Why random data? Because if the file was overwritten with zeroes it could leave hints as to what data was written there before hand. This is because of hdd's microscopic imperfections that does not write data in the same exact place on disk as before.
Where does the random data come from? /dev/random which gets random data from "random" external events. This is a limited resource that can run out.
/dev/urandom has a limitless entropy pool.
You can use the RDRAND instruction with x86... But can you trust it?
Use FIPS standard on deleting data
- melt device //breaks the drive!
- physically shred device //breaks the drive!

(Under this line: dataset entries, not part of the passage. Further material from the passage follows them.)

ML-r2SCAN+rVV10 predicts that the (0001) surface of La3BeSbS7 (P63) has an E_surf of 0.62 J/m2.
ML-DFT-r2SCAN gives a (103) slab of Mg2SnGeN4 (I-4) an E_surf of 2.18 J/m2.
ML-r2SCAN+rVV10 predicts that tetragonal NbAs (101)/orthorhombic TlF3 (010) (remark: this method failed a lab check) has an interface separation energy of 3.55 J/m2.
ML-r2SCAN+rVV10 gives glassy Al0.37Ba0.34Ta0.29O1.62 (remark: a learned potential made the glass) a Young's modulus of 66 GPa.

CrNiRu₃ (P2₁/m) was studied in ML-r2SCAN, where its plasma frequency equals 3.11 eV.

Estimates, from a fitted model

# ML-estimated band-gap energy [eV]; ML-estimated characteristic Debye temperature [K]; ML-estimated formation enthalpy [eV/atom]; ML-estimated bulk modulus [GPa]
In2B3HO8, 4.5, 487, -2.24, 120
NbReO₄, 1.0, 488, -2.24, 230
Ga₅Sb₃Se₁₂ (#12), 1.6, 190, -0.54, 26
Rb₃B₆BrSe₁₀ (#160), 2.7, 180, -0.63, 20
Cd0.99Zn0.01Te, 1.5, 160, -0.51, 41
Sn₂.₆Sr₀.₄PO₄F₃, 4.2, 225, -2.35, 19
Al₂CaH₈, 4.5, 532, -0.22, 30
Pb₀.₉₇Sr₀.₀₃Se, 0.27, 167, -0.54, 52
ErTa₀.₇P₀.₃O₄, 5.0, 422, -3.50, 180
BaSe₁.₂₉Te₀.₇₁O₅, 3.9, 229, -1.74, 35
Zr₉Mn₂H₆O₂₃, 3.4, 502, -2.97, 150
Te₀.₅₆S₀.₄₄, 1.3, 161, 0.01, 17
Sr₂MgP₂ (#36), 1.9, 325, -1.18, 47
Be₂.₁₅Cd₀.₈₅Sb₂, 0.49, 269, -0.01, 59
K₂ZnGe₃Se₈, 2.3, 180, -0.71, 21
Mn0.11TePb0.89, 0.41, 165, -0.37, 40
Ba₂Ca₂As₂S, 1.3, 239, -1.59, 41
Sr₂In₆B₄S₁₇, 2.6, 241, -0.89, 37
MgSi3Ag2Se8, 2.5, 205, -0.63, 37
KTiAs₀.₉P₀.₁O₅, 3.2, 456, -2.42, 75
Tl₀.₂₅K₀.₇₅ClO₄, 5.3, 224, -0.62, 19
SnS0.97Se0.03, 1.1, 222, -0.52, 35
Co₂SbB₂O₆, 3.1, 446, -1.90, 100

Output of a DFT surrogate for possibly hypothetical materials.

ML-r2SCAN run on Al7Co2Sc2Y in Pm finished: resistivity times mean free path = 21.3 ×10⁻¹⁶ Ω m²
ML-r2SCAN+rVV10 shifted to the HSE06 gap run on Cs8HBr3Cl4 in R-3m finished: onset of direct absorption at 10 per μm = 5.16 eV
ML-HSE06 + SOC run on interface of GaAs with In0.3125Al0.6875As0.6875P0.3125 on GaAs(001) finished: predicted second layer's gap = 1.88 eV
ML-r2SCAN run on SnTiO3 in P4mm finished: zero point energy = 59.6 meV/atom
Machine-learning estimates for real and hypothetical materials (not first-principles results):

ML-hybrid DFT (HSE06) predicts that amorphous Si97Al3 oxide (remark: a learned potential made the glass) has an estimated Eg including tail states of 6.26 eV.

an ML model of a dielectric-dependent hybrid with spin–orbit coupling predicts that the interface of SrxPb1−xZrO3 (x = 0.5) with potassium niobate (substrate: LaScO3(001)) (remark: this method failed a lab check) has a VBO (first layer − the second layer) of 0.72 eV.

ML-DFT (r2SCAN) predicts that Ba2LaGe2 (R-3m) has an estimated band gap of 0.00 eV.

ML-DFT (r2SCAN) predicts that a pair of Ni_Co and Co_Ni antisite defects in LaNi2Co2 (I4/mmm) (charge: 0) has a formation energy of a close antisite pair of -0.06 eV.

Task: estimate the ML-r2SCAN+rVV10 result for triclinic Sb11H11CaNO7 (space group No. 2).
Answer: conduction-band effective mass 0.81 m_e

Q: What does ML-r²SCAN give for the (10$\bar{1}$2) face of Li$_3$Si$_2$Sb (space group No. 194)?
A: The specific surface energy is 0.50 J/m².

Task: estimate the ML-r2SCAN+rVV10 result for the Au(100)–1L WSSe (Se side down) interface.
Answer: unrelaxed work of separation W$_{sep}$ 0.67 J/m²

Task: estimate the ML-r²SCAN result for Y$_3$Zr/a-ZrO$_2$, interfacial oxygen 2 nm⁻² (remark: a learned potential made the glass; this method failed a lab check).
Answer: eWF 3.52 eV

# Predictions of a model fitted to DFT for materials that may not exist (not first-principles results)

| Crystal | Space group | System | Theory | Remark | Result |
|---|---|---|---|---|---|
| YInTe3 | Cmc21 | Y vacancy | ML-HSE06 hybrid DFT | further charges may be stable | acceptor level (0/-) above E_v 0.4 eV |
| Ia-3 dysprosium oxide (110) on Pn-3m cuprous oxide (110) | - | - | ML-r2SCAN+rVV10 with HSE06 band edges | 4f levels left out | VBM of the film relative to the substrate -2.2 eV |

Values estimated by a neural network for real and hypothetical materials:

## orthorhombic InFr₂Sb₆Br₃ (space group Pnma, orthorhombic)
ML-r2SCAN+rVV10 results
predicted bandgap: 1.11 eV

## orthorhombic AlScBe₃PbO₇ (space group Cmc2₁, orthorhombic)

- de gauss //breaks the drive!
- overwrite with random data (3 times?)
To really be able to destroy data you have to know all the levels of a data system
Levels of UNIX File System
File Name Components
ex: "/usr/bin/sh" Each individual section of the path name, eg root, usr, and bin are all file components.
File Names (Path names)
Combination of the file name components make up the complete path name of the file.
Inode Number
Number that defines an index number of the file. Contains essential metadata of the file.
Symbolic Links
Contains a reference to another file or directory in the form of an absolute/relative path.
Partition
The logical part of a disk. This block of disk holds the file system. It is possible to have multiple file systems in one disk by creating multiple file systems.
Blocks
Blocks are a collection of sectors. It is a sequence of bytes containing data having a maximum length, known as the block size. Blocks are typically 8192 bytes, or 16 sectors.
Sectors
A sector is the smallest storage unit addressible by a hard drive. They perform read and write commands for the file system. Sectors are typically 512 bytes
BSD File System
Very simple to find free blocks now. It is very fast to allocate memory. A big advantage to BSD file systems is the minimal use of seek time
- Book Sector: Stores machine code to be loaded into RAM to boot Operating System
- Super Block: Contains the file system metadata and defines the file system type, size, status, and information.
- Block Bitmap: Used to track allocated blocks. Usually a block of bits that would indicate whether a particular disk block is free or in use.
- Inode Table: Contains a listing of all of the inodes, described below, of a file system.
Inodes
An Index number, or inode, is a data structure used to represent a file system object. The inode number of a file can be found by using "ls -i" command and is commonly stored in an inode table. It stores attributes and disk block locations of the file system object's data. The information in an inode is known as the "metadata".
What's in an inode? Metadata contained in an inode:
- Size: Usually in bytes
- File type: Directory, regular file, symbolic link, etc.
- Permissions: Describes user/group/other access to the file
- Link count: Keeps of the number of hard links to the file
- Timestamp: Contains the time last modified and time last accessed.
- Address of Data Blocks: Pointers to the disk block that stores the file's actual contents
Inodes do not contain all of the metadata of a file. Some metadata must be stored in another location to allow specific features to be implemented.
What is not in an inode?
-
File Name: There is no file name entry in the inode. Instead, another directory entry runs parallel the inode.The reason for separating out the file name from the other metadata is to maintain links to files. Thus, one can have various file names point to the same inode.
Parent Directory: This is for the same reason file names are not included in the inode. Multiple directories can have directory entries that point to the same file. Therefore, there should not be one single parent directory in the inode.
Processes that have file open: The processes would be implemented as a linked list. This leads to bad performance and security issues.
Arguments against hard links
- Complicate user model: Hard links critiziced as a "high maitenance design". They can complicate the design of a program that handles directory trees.
- It is also easy to compute parent directory or the file name from file (with some help). Therefore it is not necessary to keep a hard link count.